→ Your task
Return each line of the listing that has the word "vacancy" in it.
── Records
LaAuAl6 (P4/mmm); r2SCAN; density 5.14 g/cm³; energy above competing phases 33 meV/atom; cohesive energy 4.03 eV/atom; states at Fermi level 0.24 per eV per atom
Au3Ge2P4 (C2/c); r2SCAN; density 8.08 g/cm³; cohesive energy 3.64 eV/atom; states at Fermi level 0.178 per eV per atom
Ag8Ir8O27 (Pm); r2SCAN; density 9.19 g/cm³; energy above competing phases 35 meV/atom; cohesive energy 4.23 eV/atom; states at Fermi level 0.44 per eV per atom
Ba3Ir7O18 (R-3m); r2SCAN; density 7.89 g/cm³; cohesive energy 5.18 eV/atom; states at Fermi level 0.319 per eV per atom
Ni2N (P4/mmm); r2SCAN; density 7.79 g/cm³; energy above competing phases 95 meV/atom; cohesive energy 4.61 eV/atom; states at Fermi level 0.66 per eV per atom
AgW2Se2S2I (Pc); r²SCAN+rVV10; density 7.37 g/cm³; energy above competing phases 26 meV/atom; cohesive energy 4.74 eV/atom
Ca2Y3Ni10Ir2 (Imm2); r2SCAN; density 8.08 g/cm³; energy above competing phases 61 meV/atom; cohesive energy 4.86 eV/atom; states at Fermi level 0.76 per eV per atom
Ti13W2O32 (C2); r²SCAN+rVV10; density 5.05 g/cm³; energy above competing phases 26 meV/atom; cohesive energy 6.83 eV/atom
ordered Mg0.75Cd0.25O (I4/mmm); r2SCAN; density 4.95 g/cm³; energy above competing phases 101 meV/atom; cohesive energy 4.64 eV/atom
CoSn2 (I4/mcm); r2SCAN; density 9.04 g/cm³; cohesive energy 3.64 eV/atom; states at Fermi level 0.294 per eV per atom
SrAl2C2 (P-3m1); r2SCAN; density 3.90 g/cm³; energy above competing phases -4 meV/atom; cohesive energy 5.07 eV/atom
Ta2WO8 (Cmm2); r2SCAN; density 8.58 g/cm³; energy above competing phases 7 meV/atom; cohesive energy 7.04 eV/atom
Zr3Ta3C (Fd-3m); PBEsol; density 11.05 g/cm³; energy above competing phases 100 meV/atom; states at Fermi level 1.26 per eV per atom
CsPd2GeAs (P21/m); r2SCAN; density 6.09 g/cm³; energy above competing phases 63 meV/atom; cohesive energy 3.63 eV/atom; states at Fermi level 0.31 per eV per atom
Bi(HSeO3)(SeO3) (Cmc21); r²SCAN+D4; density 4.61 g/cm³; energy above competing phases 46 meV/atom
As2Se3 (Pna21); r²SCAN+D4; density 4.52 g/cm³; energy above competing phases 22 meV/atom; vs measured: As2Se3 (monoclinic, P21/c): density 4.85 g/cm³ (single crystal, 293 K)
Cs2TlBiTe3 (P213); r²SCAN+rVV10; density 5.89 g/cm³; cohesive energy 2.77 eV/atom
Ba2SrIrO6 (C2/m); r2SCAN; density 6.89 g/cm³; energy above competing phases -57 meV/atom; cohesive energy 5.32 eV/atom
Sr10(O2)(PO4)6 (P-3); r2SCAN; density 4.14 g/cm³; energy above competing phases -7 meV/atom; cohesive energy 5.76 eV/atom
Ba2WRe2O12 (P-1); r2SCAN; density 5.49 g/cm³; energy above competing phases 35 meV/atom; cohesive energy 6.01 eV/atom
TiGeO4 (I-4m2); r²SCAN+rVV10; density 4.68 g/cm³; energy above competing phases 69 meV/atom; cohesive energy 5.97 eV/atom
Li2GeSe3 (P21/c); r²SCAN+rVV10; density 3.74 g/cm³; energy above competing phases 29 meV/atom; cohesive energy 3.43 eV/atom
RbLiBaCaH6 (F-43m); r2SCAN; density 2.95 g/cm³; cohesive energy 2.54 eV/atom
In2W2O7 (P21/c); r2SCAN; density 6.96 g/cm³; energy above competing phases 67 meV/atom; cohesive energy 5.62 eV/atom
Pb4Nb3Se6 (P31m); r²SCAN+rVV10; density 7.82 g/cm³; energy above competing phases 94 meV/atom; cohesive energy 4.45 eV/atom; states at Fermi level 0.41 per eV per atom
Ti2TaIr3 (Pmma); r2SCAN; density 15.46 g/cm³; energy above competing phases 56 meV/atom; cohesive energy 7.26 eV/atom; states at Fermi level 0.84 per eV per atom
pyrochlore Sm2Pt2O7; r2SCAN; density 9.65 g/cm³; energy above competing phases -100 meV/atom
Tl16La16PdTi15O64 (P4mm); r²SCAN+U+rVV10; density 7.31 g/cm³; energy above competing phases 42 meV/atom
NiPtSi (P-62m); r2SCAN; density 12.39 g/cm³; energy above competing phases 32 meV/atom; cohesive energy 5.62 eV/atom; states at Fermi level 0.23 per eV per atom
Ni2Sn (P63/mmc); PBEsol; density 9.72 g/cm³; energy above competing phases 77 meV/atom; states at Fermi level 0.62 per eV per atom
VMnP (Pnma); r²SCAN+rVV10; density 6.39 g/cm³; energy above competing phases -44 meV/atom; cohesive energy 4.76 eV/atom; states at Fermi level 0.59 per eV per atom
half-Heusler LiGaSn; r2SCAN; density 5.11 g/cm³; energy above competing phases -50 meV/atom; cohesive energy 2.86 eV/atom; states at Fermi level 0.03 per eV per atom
────
── Records
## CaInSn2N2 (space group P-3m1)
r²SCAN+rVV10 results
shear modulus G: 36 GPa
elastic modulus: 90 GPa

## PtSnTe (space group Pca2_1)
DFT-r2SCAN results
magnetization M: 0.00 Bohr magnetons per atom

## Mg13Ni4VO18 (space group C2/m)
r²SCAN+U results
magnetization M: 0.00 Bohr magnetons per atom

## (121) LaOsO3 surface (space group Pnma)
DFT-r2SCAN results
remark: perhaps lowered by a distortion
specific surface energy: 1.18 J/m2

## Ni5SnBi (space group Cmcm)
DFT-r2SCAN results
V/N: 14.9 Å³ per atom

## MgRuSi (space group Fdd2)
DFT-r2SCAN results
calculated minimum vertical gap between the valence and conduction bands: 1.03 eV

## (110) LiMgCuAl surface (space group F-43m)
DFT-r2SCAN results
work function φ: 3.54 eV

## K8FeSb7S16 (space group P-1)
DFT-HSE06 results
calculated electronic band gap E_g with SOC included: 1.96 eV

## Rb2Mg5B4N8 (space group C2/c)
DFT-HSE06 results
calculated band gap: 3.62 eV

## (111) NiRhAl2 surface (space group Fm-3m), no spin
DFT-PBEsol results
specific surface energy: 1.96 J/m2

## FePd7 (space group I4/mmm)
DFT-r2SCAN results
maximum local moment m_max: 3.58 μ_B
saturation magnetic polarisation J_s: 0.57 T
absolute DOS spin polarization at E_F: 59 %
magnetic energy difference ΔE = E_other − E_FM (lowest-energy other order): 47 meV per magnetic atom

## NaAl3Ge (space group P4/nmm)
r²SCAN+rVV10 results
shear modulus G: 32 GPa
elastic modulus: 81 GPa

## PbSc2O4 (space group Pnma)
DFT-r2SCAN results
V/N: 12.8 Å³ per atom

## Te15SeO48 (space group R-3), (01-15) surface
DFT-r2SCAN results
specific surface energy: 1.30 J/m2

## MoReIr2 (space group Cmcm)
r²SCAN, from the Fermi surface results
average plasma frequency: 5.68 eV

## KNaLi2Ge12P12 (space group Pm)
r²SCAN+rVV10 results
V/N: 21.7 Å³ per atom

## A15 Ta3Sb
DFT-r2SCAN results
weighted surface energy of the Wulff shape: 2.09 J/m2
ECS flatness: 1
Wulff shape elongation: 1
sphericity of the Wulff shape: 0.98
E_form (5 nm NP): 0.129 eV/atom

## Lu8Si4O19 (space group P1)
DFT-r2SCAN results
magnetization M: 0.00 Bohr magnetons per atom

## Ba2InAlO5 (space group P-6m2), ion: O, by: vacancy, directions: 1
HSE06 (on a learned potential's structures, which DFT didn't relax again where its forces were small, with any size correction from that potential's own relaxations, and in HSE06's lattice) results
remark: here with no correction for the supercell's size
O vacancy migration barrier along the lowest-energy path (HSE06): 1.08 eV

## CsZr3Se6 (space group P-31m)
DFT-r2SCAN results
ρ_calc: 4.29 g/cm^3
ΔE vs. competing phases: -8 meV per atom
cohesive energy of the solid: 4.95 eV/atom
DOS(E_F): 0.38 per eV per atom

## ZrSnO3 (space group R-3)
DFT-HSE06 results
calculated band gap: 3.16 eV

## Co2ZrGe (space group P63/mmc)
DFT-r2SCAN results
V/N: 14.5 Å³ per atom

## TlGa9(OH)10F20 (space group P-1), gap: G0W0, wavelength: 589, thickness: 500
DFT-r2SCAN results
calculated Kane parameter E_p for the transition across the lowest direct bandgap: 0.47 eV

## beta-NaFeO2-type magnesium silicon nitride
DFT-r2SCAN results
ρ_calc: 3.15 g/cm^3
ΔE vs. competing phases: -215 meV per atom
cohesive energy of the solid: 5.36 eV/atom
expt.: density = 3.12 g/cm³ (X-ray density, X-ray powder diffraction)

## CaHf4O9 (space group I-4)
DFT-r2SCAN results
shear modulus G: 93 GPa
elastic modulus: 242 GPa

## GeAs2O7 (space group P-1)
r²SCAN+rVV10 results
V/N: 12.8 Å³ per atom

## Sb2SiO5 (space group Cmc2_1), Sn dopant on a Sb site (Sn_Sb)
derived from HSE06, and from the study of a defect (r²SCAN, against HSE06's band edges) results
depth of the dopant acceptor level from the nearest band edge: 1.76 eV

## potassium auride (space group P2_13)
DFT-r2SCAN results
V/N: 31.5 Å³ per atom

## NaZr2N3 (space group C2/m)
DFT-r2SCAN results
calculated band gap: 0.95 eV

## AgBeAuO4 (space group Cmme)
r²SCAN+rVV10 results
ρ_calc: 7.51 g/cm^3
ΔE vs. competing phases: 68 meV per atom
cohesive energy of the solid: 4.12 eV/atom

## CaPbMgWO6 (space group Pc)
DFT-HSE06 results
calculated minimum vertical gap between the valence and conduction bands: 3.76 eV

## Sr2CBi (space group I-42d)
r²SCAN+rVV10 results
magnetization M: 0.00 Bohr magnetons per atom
────
── Records
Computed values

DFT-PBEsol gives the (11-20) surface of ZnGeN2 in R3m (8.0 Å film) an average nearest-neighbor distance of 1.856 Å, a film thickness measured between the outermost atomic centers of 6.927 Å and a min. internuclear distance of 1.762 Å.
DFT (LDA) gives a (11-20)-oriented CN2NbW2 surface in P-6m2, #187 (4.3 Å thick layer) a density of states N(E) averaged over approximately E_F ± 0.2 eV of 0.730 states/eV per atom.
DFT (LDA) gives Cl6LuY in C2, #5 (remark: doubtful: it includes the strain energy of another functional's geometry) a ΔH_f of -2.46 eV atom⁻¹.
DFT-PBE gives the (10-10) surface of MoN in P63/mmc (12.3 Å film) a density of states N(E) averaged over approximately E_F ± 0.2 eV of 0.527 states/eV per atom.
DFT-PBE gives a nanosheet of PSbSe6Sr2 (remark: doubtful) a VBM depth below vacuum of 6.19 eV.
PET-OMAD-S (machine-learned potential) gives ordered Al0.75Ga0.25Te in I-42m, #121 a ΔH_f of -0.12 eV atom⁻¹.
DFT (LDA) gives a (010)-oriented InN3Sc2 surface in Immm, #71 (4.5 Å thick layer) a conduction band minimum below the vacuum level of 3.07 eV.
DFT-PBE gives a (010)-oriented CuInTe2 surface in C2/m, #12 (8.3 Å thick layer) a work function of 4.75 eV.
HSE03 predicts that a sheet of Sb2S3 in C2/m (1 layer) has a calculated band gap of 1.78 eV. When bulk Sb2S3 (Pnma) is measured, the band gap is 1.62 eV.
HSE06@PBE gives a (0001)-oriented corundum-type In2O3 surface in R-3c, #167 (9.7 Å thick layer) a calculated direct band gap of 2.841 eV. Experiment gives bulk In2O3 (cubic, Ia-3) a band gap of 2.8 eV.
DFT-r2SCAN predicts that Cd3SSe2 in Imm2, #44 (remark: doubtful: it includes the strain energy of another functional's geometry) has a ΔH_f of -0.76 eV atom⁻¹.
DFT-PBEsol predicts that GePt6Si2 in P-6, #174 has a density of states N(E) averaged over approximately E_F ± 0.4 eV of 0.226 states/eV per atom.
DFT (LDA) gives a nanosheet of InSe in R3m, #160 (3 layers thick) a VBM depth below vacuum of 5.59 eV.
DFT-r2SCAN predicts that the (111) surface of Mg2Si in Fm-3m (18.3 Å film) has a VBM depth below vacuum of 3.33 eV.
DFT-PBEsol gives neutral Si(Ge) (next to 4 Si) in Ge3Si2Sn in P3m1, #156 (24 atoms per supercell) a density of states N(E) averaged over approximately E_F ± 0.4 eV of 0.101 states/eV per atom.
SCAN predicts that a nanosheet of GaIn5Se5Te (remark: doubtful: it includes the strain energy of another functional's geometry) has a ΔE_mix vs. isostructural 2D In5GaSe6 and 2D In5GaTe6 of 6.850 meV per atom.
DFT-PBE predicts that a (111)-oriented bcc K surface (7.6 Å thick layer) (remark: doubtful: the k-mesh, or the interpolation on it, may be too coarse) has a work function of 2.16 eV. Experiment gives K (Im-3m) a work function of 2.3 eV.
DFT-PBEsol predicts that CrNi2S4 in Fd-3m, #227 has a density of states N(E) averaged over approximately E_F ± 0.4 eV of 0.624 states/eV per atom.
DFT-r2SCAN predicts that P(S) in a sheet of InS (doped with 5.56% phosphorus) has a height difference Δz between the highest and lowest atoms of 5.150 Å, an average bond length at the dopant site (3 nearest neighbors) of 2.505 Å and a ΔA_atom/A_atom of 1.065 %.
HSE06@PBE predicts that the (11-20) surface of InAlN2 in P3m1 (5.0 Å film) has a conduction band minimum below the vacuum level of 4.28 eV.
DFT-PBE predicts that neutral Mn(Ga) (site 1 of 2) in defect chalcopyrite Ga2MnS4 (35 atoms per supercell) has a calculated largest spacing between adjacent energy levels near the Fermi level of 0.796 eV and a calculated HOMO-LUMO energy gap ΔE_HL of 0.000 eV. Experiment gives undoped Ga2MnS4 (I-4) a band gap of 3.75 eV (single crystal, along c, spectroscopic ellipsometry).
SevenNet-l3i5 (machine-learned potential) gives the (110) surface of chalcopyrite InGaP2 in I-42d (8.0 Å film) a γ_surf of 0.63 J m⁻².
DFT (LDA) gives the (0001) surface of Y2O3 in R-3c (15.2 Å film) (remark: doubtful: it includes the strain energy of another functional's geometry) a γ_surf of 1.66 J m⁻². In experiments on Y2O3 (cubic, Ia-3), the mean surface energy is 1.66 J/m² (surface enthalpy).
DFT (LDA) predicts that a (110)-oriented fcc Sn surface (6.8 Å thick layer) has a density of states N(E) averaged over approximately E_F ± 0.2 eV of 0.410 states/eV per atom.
────
→ Solution
## Ba2InAlO5 (space group P-6m2), ion: O, by: vacancy, directions: 1
O vacancy migration barrier along the lowest-energy path (HSE06): 1.08 eV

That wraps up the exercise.